Reduce business overheads with an Energy Awareness Campaign

It almost goes without saying, but I’m going to say it anyway: if you reduce the amount of energy your business uses, you’ll help to cut running costs. So, you want to get serious about reducing energy consumption? Well, there’s much more to it than simply getting an energy audit or purchasing more efficient equipment – as important as these things are. If you are looking to effectively boost energy efficiency, you’ll need to have your employees on board.

It’s crucial to engage with staff and make them aware of the energy they use every day. The simplest of behavioural changes can make a real difference, but people need to understand what is within their power to control. Understanding how much energy is currently being wasted by employees, and how much potential there is to save energy and money in specific terms, is the best way to keep people motivated.

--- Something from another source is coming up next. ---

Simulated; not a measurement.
{"formula": "LaRh2As2", "space_group": "C2/m", "property": "relaxed structure and formation energy", "method": {"name": "r²SCAN", "program": "dft", "known_error": "On compounds other than oxides and halides in our tests, it missed measured formation enthalpies by 0.06 eV per atom and volumes by 1.6% on average. Its competing phases and elements may have used any of our builds. Put on one zero, their energies agreed within 0.13 meV per atom in nine of ten, but about one magnetic run in fifty ended in another state."}, "notes": ["A learned potential took the relaxation's first steps, and DFT finished it. No distortion of lower symmetry was looked for, except any that an order of spins or orbitals brings, so the crystal may be unstable against one.", "The hull is built from a list of measured and predicted phases of these elements, in the same method. Most of those were relaxed by a learned potential and then loosely by DFT, which in a few left the potential's cell as it was.", "In our tests the cohesive energies of 22 transition metals missed by 0.4 eV per atom on average, and a compound carries its elements' errors in proportion.", "The states at the Fermi level are averaged over about 0.1 eV.", "The formation energy is relative to double hcp La, fcc Rh and black As (not its usual form)."], "values": {"formation_energy_eV_per_atom": -1.006, "energy_above_hull_meV_per_atom": 60, "cohesive_energy_eV_per_atom": 5.12, "band_gap_eV": 0.0, "states_at_fermi_level_per_eV_per_atom": 0.43, "unenhanced_sommerfeld_coefficient_mJ_per_K2_per_mol_of_atoms": 1.01, "density_g_per_cm3": 8.47, "volume_Å3_per_atom": 19.4, "magnetic_order": "none", "dimensions_of_bonding": 3, "is_polar": false, "nearest_neighbours_Å": {"Rh–As": 2.44, "La–As": 3.06}, "neighbours": {"La": "10 As at 3.06 to 3.68 Å and 8 Rh (4 at 3.20 and 4 at 3.50 Å)", "Rh": "4 As (2 at 2.44 and 2 at 2.51 Å), 3 Rh (1 at 2.90 and 2 at 2.91 Å) and 4 La (2 at 3.20 and 2 at 3.50 Å)", "As": "4 Rh (2 at 2.44 and 2 at 2.51 Å), 1 As at 2.92 Å and 5 La at 3.06 to 3.68 Å"}, "lowest_mixture_of_other_formulas": [{"formula": "LaRh5As3", "space_group": "Pnma", "share_of_atoms": 0.675, "formation_energy_eV_per_atom": -0.822, "structure_is_by_analogy": true}, {"formula": "LaAs", "space_group": "Fm-3m", "share_of_atoms": 0.25, "formation_energy_eV_per_atom": -1.838, "structure_is_from": "the Materials Project"}, {"formula": "RhAs2", "space_group": "P2_1/c", "share_of_atoms": 0.075, "formation_energy_eV_per_atom": -0.568, "structure_is_from": "the Materials Project"}], "energy_above_that_mixture_meV_per_atom": 51}, "measured": ["Measured on LaRh2As2 (tetragonal CaBe2Ge2-type, P4/nmm): band gap 0 eV (metallic, no gap)."], "structure": {"cell": {"a": 5.731, "b": 6.764, "c": 5.702, "beta": 118.66}, "sites": [["La", "2a", 0, 0, 0], ["Rh", "4h", 0, 0.2142, 0.5], ["As", "4i", 0.3907, 0, 0.7104]], "relaxed_in": "r²SCAN", "before_relaxation": {"source": "a calculated one from the Alexandria database", "space_group": "C2/m", "cell": {"a": 5.774, "b": 6.833, "c": 5.667, "beta": 118.87}, "sites": [["La", "2a", 0, 0, 0], ["Rh", "4h", 0, 0.2149, 0.5], ["As", "4i", 0.393, 0, 0.7164]]}}, "notes_on_the_results": {"notes": ["Through its 10 As, La shares faces with 4 La and 8 Rh, edges with 12 La, and corners with 16 Rh. Through its 4 As, Rh shares faces with 4 La, edges with 4 Rh, and corners with 8 La and 4 Rh (Rh–As–Rh 127°).", "The crystal lies 60 meV per atom above another structure of this formula, one from the Materials Project in space group P4/nmm. That structure has a formation energy of −1.066 eV per atom and 18.6 Å³ per atom, and is listed with 10 atoms in its primitive cell. On its own mesh of k-points, that structure's gap is zero in r²SCAN (a full calculation may find another magnetic order, and a gap that differs by about 1 eV).", "No lower state came from starting with parallel spins."]}, "run_times": {"relaxation_and_ground_state": ["The learned potential PET-MAD, first guess at the structure, which DFT may not use (5 atoms): 14 s on 4 vCPUs (AMD EPYC).", "r²SCAN single point, 5 runs (5 atoms): from 9 s (360 k-points, light settings) to 27 s (360 k-points, spin-polarised, light settings) on 4 vCPUs (Intel Xeon), summing to 90 s.", "r²SCAN relaxation (5 atoms, 384 k-points, 6 steps): 12 s on 16 vCPUs (Intel Xeon).", "r²SCAN single point with band energies (5 atoms, 504 k-points, bands at 587 k-points): 6 s on 16 vCPUs (AMD EPYC).", "Together these used 12 vCPU-minutes."]}}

Staff behaviours underpin the company culture. Good telephone habits, well presented employees and ‘right first time’ delivery are examples of the ‘personality’ of a business. They determine external perceptions. Energy efficiency awareness should also feature on this list of cultural norms. But just like the other factors which make up an organisation’s ‘personality’, a high degree of energy awareness will not materialise out of thin air. Individual behaviour will be driven by company behaviour and energy awareness campaigns are important.

So how do you go about raising awareness? With cyclones, droughts, resource scarcities and international emissions targets consistently in the news, most people are aware of the general, global need to save energy in a bid to tackle climate change. Whilst such global messages are incredibly important, they can however leave some feeling powerless to help make a difference.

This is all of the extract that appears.